Wax is a Lua package, that aims to provide increasing support to the most common scripting tasks. Its name comes from the astronomical term used to describe a planetary body that looks to be "waxing" or "crescent" as its surface is revealed by its main star light.

Wax contains a set of subpackages or modules to extend the Lua standard library for multipurpose programming. Also, its source code, provide a simple C header libraries to help when developing Lua C modules.

Quickstart

luarocks install wax

Requirements

The minimum requirements to run are:

  • Lua 5.1, 5.2, 5,3 and 5,4 (it runs the tests through all versions)
  • Luarocks >= 3.8.0

Binary modules are tested on different Unix systems:

  • Debian (as common user) - Most frequent
  • Debian Container (as root)
  • BSDs (FreeBSD, OpenBSD, NetBSD and Dragonfly) as root and common user.

Systems Support

By now, it is fully supported under Linux. BSD's support was dropped, so some adjusts may be needed on building process. Windows support is not on plans due to the expensiveness development cost on OS register, and also by WSL offering ways to use it natively as it would a Linux system.

Help and Documentation

To see a list of functions in all modules of Wax package, you can clone this repository and execute the script at its root directory:

./run help

Also there is a simple navigation tool as script. To run it you need bash, fzf, grep and sed. Like before, head to the root directory of the wax and execute:

./view

Then you can filter while previewing the help and tests for the functions.

The run help and view scripts are just a temporary improvisation to get the access to the documentation as a documentation extraction, conversion and a simple viewer for console should take its way to the project some day in future.

This documentation is also extracted and published at: Codeberg, GitHub or GitLab.

Waxing and Evolving

The official home of source code of Wax is on (Codeberg Repo)[https://codeberg.org/waxlab/wax].
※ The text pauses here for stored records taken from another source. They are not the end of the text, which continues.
Computed values

Be2CdSe3 (space group #43); r2SCAN (remark: signs depend on the cell's orientation); SHG coefficient d32: 10.6 pm/V; SHG coefficient d31: -10.5 pm/V; SHG coefficient d33: 0.53 pm/V
Cu3S3TeV (space group #160); r2SCAN (remark: signs depend on the cell's orientation); SHG coefficient d31: -18.9 pm/V; SHG coefficient d33: -12.1 pm/V; SHG coefficient d22: -3.68 pm/V
tetragonal BaO3Ti; r2SCAN (remark: signs depend on the cell's orientation); SHG coefficient d31: 11.4 pm/V; SHG coefficient d33: 7.97 pm/V
CSi (space group #156); r2SCAN (remark: signs depend on the cell's orientation); SHG coefficient d33: 9.45 pm/V; SHG coefficient d31: -5.52 pm/V; SHG coefficient d22: -4.77 pm/V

DFT results

rhombohedral Hf<sub>2</sub>Zr<sub>3</sub>O<sub>10</sub> in R-3m, at p = 2.5 GPa by GGA-PBE => directionally averaged hole effective mass (harmonic mean) 0.727 m0
rhombohedral LaYAl<sub>2</sub>O<sub>6</sub> in R32 by revPBE => volume per atom 11.0 Å3/atom
HfTiSe<sub>2</sub>Te<sub>2</sub>, two-dimensional crystal, fixed HfZrSe<sub>2</sub>Te<sub>2</sub> cell by GGA-PBEsol => work function 5.20 eV
HgZnSe2 in P3m1 by PET-MAD-S 1.6 (machine-learned potential) => volume per atom 26.1 Å3/atom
With MACE-MPA-0 (machine-learned potential), we obtain for Zr4FeRu3Co16 intermetallic (space group No. 215) an E_f of -0.15 eV/atom.
With PBEsol, we obtain for the Bi_Sb defect in hafnium iridium antimonide Hf6IrSb2 (space group No. 157) (1 in every 6 substituted) a D(E) averaged from about 0.4 eV below to about 0.4 eV above EF of 0.626 states/eV per atom.
Calculations on the (11-20) surface of Ba6IrPt intermetallic (space group No. 148) (11.4 Å slab) with HSE06 yield a calculated energy gap of 0.00 eV.
With rev-vdW-DF2, we obtain for a (001) slab of WMoIrAg intermetallic (thickness: approx. 10 Å, indexing: ordered cell) a WF of 4.48 eV.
HSE06 on r²SCAN+rVV10 geometries gives a freestanding ZrO2 membrane with (110) faces and 6 cation layers, derived from the tetragonal P42/nmc polymorph (reference cell for hkl: 3.6 × 3.6 × 5.2 Å, adsorbate loading per face: 1 HF per 26 Å²) (remark: not checked against measurements) an energy of the parent bulk crystal relative to the bulk monoclinic (P21/c) phase of 95.3 meV per cation. LDA on r²SCAN+rVV10 geometries gives a slab model of the orthorhombic Pca21 Hf0.5Zr0.5O2 (011) surface (free-standing, 8 cation layers) (c as the polar axis, Hf layers alternating with Zr layers, each surface carrying 2 adsorbed H2O per 37 Å²) (remark: not checked against measurements) an energy of the parent bulk crystal relative to the bulk monoclinic (P21/c) phase of 43.3 meV per cation. PBEsol on r²SCAN+rVV10 geometries gives an unsupported (111) nanosheet comprising 4 cationic layers of orthorhombic Pbcn-HfO2 (indices defined for lattice constants 4.9, 5.7, 5.2 Å, nothing adsorbed) (remark: not checked against measurements) an energy of the parent bulk crystal relative to the bulk monoclinic (P21/c) phase of 133.1 meV per cation.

DFT results

Within r2SCAN meta-GGA, Zr2Se3 [C2/m] is found to have a density of 5.99 g/cm3, an energy relative to the most stable decomposition products of 12 meV atom⁻¹, an atomisation energy per atom of 5.37 eV per atom and a DOS at the Fermi level of 0.50 per eV per atom. Within r2SCAN meta-GGA, Al14Si3N18 [P3m1, trigonal] is found to have a density of 3.24 g/cm3, an energy relative to the most stable decomposition products of 70 meV atom⁻¹ and an atomisation energy per atom of 5.79 eV per atom.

Crystal	Space group	Case	Method	Mean Pd 3d5/2 BE (with core hole) [eV]	Largest Pd 3d5/2 core-level shift between any two sites [eV]
Tl2Pd5Se6	P-3m1	element: Pd	r2SCAN, with a core hole	336.34	1.08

To suggest features, discuss implementations or report issues, please head to these places:

Contribute

This project expect to help many end users and developers being provided freely, but it costs time and personal resources.

If Wax is useful for you, you can Donate or Sponsor.

Principles

  • If developed then documented.
  • If documented then tested.
  • If released then tested.
  • Never full or fool. More power but less bloat.
  • Discretion. Simplicity matters more than the last programming fashion.
  • Thoughtfull development. Avoid unnecessary features and compatibility issues.
  • Consistency. Namings, conventions, syntax should be harmonic between modules.
  • Intuitivity and previsibility. The siblings of the consistency.

Versioning

There are two main branches: latest and dev.

  • latest contains the latest public release.
  • dev is the recipient of the development on other branches.

When developing a feature, ex. wax.fs.list(), use a separate branch like dev-os.list that should be merged with dev only after developed, just for tests before to be released as a version.

Each version has its own tag, and Luarocks rockspec points to that.

Running tests under multiple Linuxes

You can run the tests under other Linux flavors using Docker. The dockerfiles needed are found under the assets folder.

To list available dockerfiles:

lua ./run dbuild

To run the tests under the docker instance:

lua ./run dtest

To enter on docker and test:

lua ./run drun

Observe than ./run drun expects that the instance has bash installed.